One of the questions that I get asked all the time is, "What’s the difference between investing in the stock market and trading the stock market?"
Sometimes people just assume that they are two different terms that essentially describe the same thing. But even though there is some overlap between the two, investors and traders use different sets of tools, different methodologies, and are diametrically opposed in terms of their view of the stock market.
Tools of the Trade
Traditionally, an investor will use fundamental data to evaluate the stocks that they might buy. This can include micro data like price to earnings ratios, profit margins, and dividend rates, as well as macro data such as interest rates and overall economic health indicators.
Traders on the other hand use technical analysis, which can be micro or macro as well. Micro technical analysis focuses solely on indicators derived from the price and volume data for the specific stock that is being analyzed. Popular indicators include moving averages, relative strength index, and the moving average convergence divergence or MACD. Macro technical analysis looks at the overall market using data such as the number of news highs/lows or percentage of stocks trading above/below their 200-day moving average.
Defining the Method
An investor's goal is to identify stocks that have a future value that is not currently reflected in their share price. Buying these stocks based upon their fundamental analysis, they hope that the market will eventually begin to recognize a hidden value or underestimated growth rate which will translate to higher prices.
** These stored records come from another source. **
DFT results

the gas-phase dissociation Te(iPr)2 → Te(iPr) + iPr / B2GP-PLYP-D3(BJ)//ωB97X-D3(BJ) (remark: not checked against measurements; a structure keeps a stray imaginary mode) / energy required to break the bond at T = 0 K 2.03 eV
gas-phase dissociation SiHMeCl → SiHMe + Cl / B2GP-PLYP-D3(BJ)//ωB97X-D3(BJ) (remark: not checked against measurements) / energy required to break the bond at T = 0 K 3.78 eV
the gas-phase dissociation BMe3(AsH3) → BMe3 + AsH3 / r2SCAN-D4//ωB97X-D3(BJ) (remark: not checked against measurements) / energy required to break the bond at T = 0 K 0.05 eV
gas-phase dissociation NbMe5 → NbMe4 + CH3 / r2SCAN-D4//ωB97X-D3(BJ) (remark: not checked against measurements) / energy required to break the bond at T = 0 K 1.84 eV
the gas-phase dissociation InCl2(OCH2CF3) → InCl(OCH2CF3) + Cl / B2GP-PLYP-D3(BJ)//ωB97X-D3(BJ) (remark: not checked against measurements) / energy required to break the bond at T = 0 K 3.69 eV
the gas-phase dissociation InEt2(hmds) → InEt(hmds) + C2H5, hmds: bis(trimethylsilyl)amido / B2GP-PLYP-D3(BJ)//ωB97X-D3(BJ) (remark: not checked against measurements) / energy required to break the bond at T = 0 K 2.43 eV
dissociation of BiOF into BiO and F in the gas phase / r2SCAN-D4//ωB97X-D3(BJ) (remark: not checked against measurements) / energy required to break the bond at T = 0 K 3.98 eV
gas-phase dissociation allyl → CH2=C=CH2 + H, parent molecule: allyl radical / PBE0-D3(BJ)//ωB97X-D3(BJ) (remark: not checked against measurements) / energy required to break the bond at T = 0 K 2.48 eV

Because of this, the exact price that an investor buys a stock at is not as important as its potential price increase.
Traders don't care about the underlying company, its product, or any other fundamental factors. They only want to see movement -- driven by short-term buying and selling -- in the stock they are interested in.
Traders aim for exact entry and exit prices -- often down to the penny -- in order to extract as much profit as they can for the least move possible. Traders are also more willing to short a stock than an investor.
Taking the Time
But perhaps the biggest, and most important, difference between an investor and a trader is their perception of the value of time.
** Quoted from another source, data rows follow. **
Computed values

Crystal, Symmetry, Case, Theory, Remark, Result
a-Al2O3 (7.2 OH/nm²), -, "O atom (bonded to C, and to Al of the surface) of intact adsorbed MeCHO, adsorbate coverage of 0.90 per nm²", r2SCAN+rVV10, "one small patch, and a learned potential made the glass; the surface is metastable, as it has a lower form; at best metastable, as a reacted form is lower", bond distance R(O–C) 1.23 angstrom; r(O_ads–Al_surf) 2.00 angstrom; height above the topmost non-hydrogen atom of the adsorbate-free surface -0.1 angstrom
dissociation of adsorbed SiCH3 into adsorbed CH3 and Si on Cu(111), -, -, optB88-vdW//rev-vdW-DF2, the same calculation in rev-vdW-DF2 missed its lab check, activation energy from the adsorbed reactant 1.52 eV
Ni2Si, Pnma, O interstitial migration, RPBE on rescaled r2SCAN geometries, not checked against measurements, migration energy Em along [010] excluding zero-point energy 0.80 eV; energy barrier for [010] diffusion with zero-point vibrational energy from r2SCAN 0.80 eV
gas-phase reaction Ru(C2H5)Cp(CO) + B(OH)(OSiH3)2 → RuH(OB(OSiH3)2)(C2H5)Cp(CO), -, second reactant: a molecular model of boron's hydroxyl; surface modeled: silica, transition-state theory with Eckart tunneling on PW6B95-D3(BJ)//ωB97X-D3(BJ), not checked against measurements, log₁₀ of the second-order rate constant (cm³ molecule⁻¹ s⁻¹) in the infinite-pressure limit at 100 °C -28.1; log₁₀ of the second-order rate constant (cm³ molecule⁻¹ s⁻¹) in the infinite-pressure limit at 200 °C -25.6; log₁₀ of the second-order rate constant (cm³ molecule⁻¹ s⁻¹) in the infinite-pressure limit at 300 °C -24.0; log₁₀ of the second-order rate constant (cm³ molecule⁻¹ s⁻¹) in the infinite-pressure limit at 400 °C -22.8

Simulation summary

compound, space group, theory, cohesive energy correction ΔE_coh from AFQMC [eV/atom]
lithium boronitride, I41/amd, AFQMC on cohesion (against r²SCAN), 0.03
BaAgTeF, P4/nmm, AFQMC on cohesion (against r²SCAN), -0.05
rock-salt lead monosulfide, -, AFQMC on cohesion (against r²SCAN+rVV10), 0.02
cesium tetrathioarsenate, I-43m, AFQMC on cohesion (against r²SCAN), 0.10
BaAg2Se2, P-3m1, AFQMC on cohesion (against r²SCAN+rVV10), -0.26
Mg2AsN3, Cmc21, AFQMC on cohesion (against r²SCAN), 0.04
Ag2InBSe4, I-4, AFQMC on cohesion (against r²SCAN+rVV10), -0.14
ZnBe3Te4, I-42m, AFQMC on cohesion (against r²SCAN), -0.01
RbKS2, P-62m, AFQMC on cohesion (against r²SCAN+rVV10), -0.05
anti-Ruddlesden-Popper Ba4Sb2O, I4/mmm, AFQMC on cohesion (against r²SCAN), -0.08
Ba2PCl, R-3m, AFQMC on cohesion (against r²SCAN), -0.07
NaGaP, C2/m, AFQMC on cohesion (against r²SCAN), 0.06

DFT results

Crystal & Space group & Case & Theory & Result \\
\hline
AlGa$_{3}$N$_{2}$As$_{2}$ & #6 & - & RPA@r2SCAN & formation energy -0.39 eV/atom \\
PbSn$_{3}$O$_{8}$ & #6 & -2% biaxial strain in the (001) plane & CAM-B3LYP & onset of strong absorption (10 per μm) 5.769 eV; reflectance at 589 nm 9.421 %; refractive index at 589 nm 1.886; extinction coefficient at 589 nm 0.000; refractive index at 193 nm 2.227; extinction coefficient at 193 nm 0.326 \\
First-principles data

* monoclinic HfV6Mn2 (C2/m, No. 12): HISS calculated energy gap 0.00 eV
* hexagonal BaGe3O4 (P-62c, No. 190): MACE-MPA-0 (machine-learned potential) bulk modulus K 28 GPa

First-principles data

When CdSiSb2 [I-42d] is calculated with HISS, the calculated VBM–CBM gap is 1.22 eV.
When W-site Mo (Mo_W) (next to 6 Te) in STe₃W₂ [#164] (1-in-12 replacement) is calculated with r²SCAN+rVV10, the unit-cell edge length a is 3.439 Å, the unit-cell parameter c is 27.68 Å, the mean dopant-site bond length (CN = 6) is 2.702 Å and the ΔV/V (per-atom volumes) is 0.064 %.
We ran DFT (r2SCAN) on a (112̄0)-oriented surface of C₂Hf₃NbSi₂ [#156] (6.4 Å thin film) and found that its surface energy per unit area is 2.28 J/m2.
We ran HSE06+D3(BJ) on neutral interstitial Ta (Taᵢ) in TaCl₄ (tantalum(IV) chloride) [#12] (periodic cell with 40 atoms) and found that its net spin magnetisation per cell is 1 μB.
Simulation summary

compound, symmetry, case, theory, result
NaTa(BO3)2, R-3, -, "PET-OMat, on slabs that it relaxed and DFT didn't", "⟨γ⟩_Wulff (MLIP-only slab relaxation) 0.57 J m-2; percentage of total facet area on the dominant form of the equilibrium habit, from slabs relaxed by a machine-learned force field (MLFF) alone 53 %; equilibrium crystal shape (ECS) flatness with MLFF-only slab relaxation 2.74; Wulff shape elongation (slabs relaxed with an MLIP only) 1; equilibrium morphology sphericity from slabs optimized solely with a machine learning force field 0.77"
CsCl-type MgLi, -, face: (1 0 0), "PET-OMat, on slabs that it relaxed and DFT didn't", "⟨γ⟩_Wulff (MLIP-only slab relaxation) 0.62 J m-2; percentage of total facet area on the dominant form of the equilibrium habit, from slabs relaxed by a machine-learned force field (MLFF) alone 59 %; equilibrium crystal shape (ECS) flatness with MLFF-only slab relaxation 1; Wulff shape elongation (slabs relaxed with an MLIP only) 1; equilibrium morphology sphericity from slabs optimized solely with a machine learning force field 0.96; {100} area fraction of the Wulff shape (slabs relaxed by MLIP only) 22 %"
yttrium orthoaluminate (YAlO3), R-3c, -, "PET-OMat, on slabs that it relaxed and DFT didn't", "⟨γ⟩_Wulff (MLIP-only slab relaxation) 1.23 J m-2; percentage of total facet area on the dominant form of the equilibrium habit, from slabs relaxed by a machine-learned force field (MLFF) alone 47 %; equilibrium crystal shape (ECS) flatness with MLFF-only slab relaxation 1.02; Wulff shape elongation (slabs relaxed with an MLIP only) 1; equilibrium morphology sphericity from slabs optimized solely with a machine learning force field 0.94"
DFT results

| crystal | symmetry | case | experimental value | theory | remark | result |
|---|---|---|---|---|---|---|
| K2BaSnI6 | R3 | at 2 GPa | - | hybrid DFT (HSE06) | - | unit-cell parameter a 8.600 Å; c-axis lattice parameter 20.55 Å; crystallographic density Dx 4.147 g/cm3; mean nearest-neighbour (NN) spacing 3.190 Å; minimum first-shell distance around I 3.118 Å; maximum first-shell bond length around iodine 3.508 Å |
| V2O | P-3m1 | - | - | LDA+U | - | average DOS within approximately ±0.2 eV of the Fermi level 0.601 states/eV per atom; avg. Fermi velocity vF 2.751 10⁵ m/s |
| Cu2CoCrO4 | P-3m1 | spins up-up-down | - | DFT (r2SCAN) | - | largest atomic spin magnetic moment 2.425 μB; total energy with respect to the solution started from parallel spins 0.004 meV per Cr atom |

When an investor buys a stock, generally they have no set time frame in which they expect the underlying share price to rise. They may wait a number of months or years, until the fundamental data tells them that a stock is fully valued, before they sell it.
Traders on the other hand are hyper-focused on time frames. In the case of a day trader, they expect price to move in their favor very fast, and if it doesn't, they will quickly move on to another candidate. Swing traders will hold their positions longer -- from a few days to a few weeks -- but if any of their technical indicators show that a stock is no longer a good trade candidate, they will close their position out immediately.
And this illustrates the crucial difference between investors and traders. Investors feel that time is their friend and will eventually prove their fundamental analysis correct, while traders feel that time is their enemy, and don't want to waste it on a stock that is not immediately and consistently moving in their favor.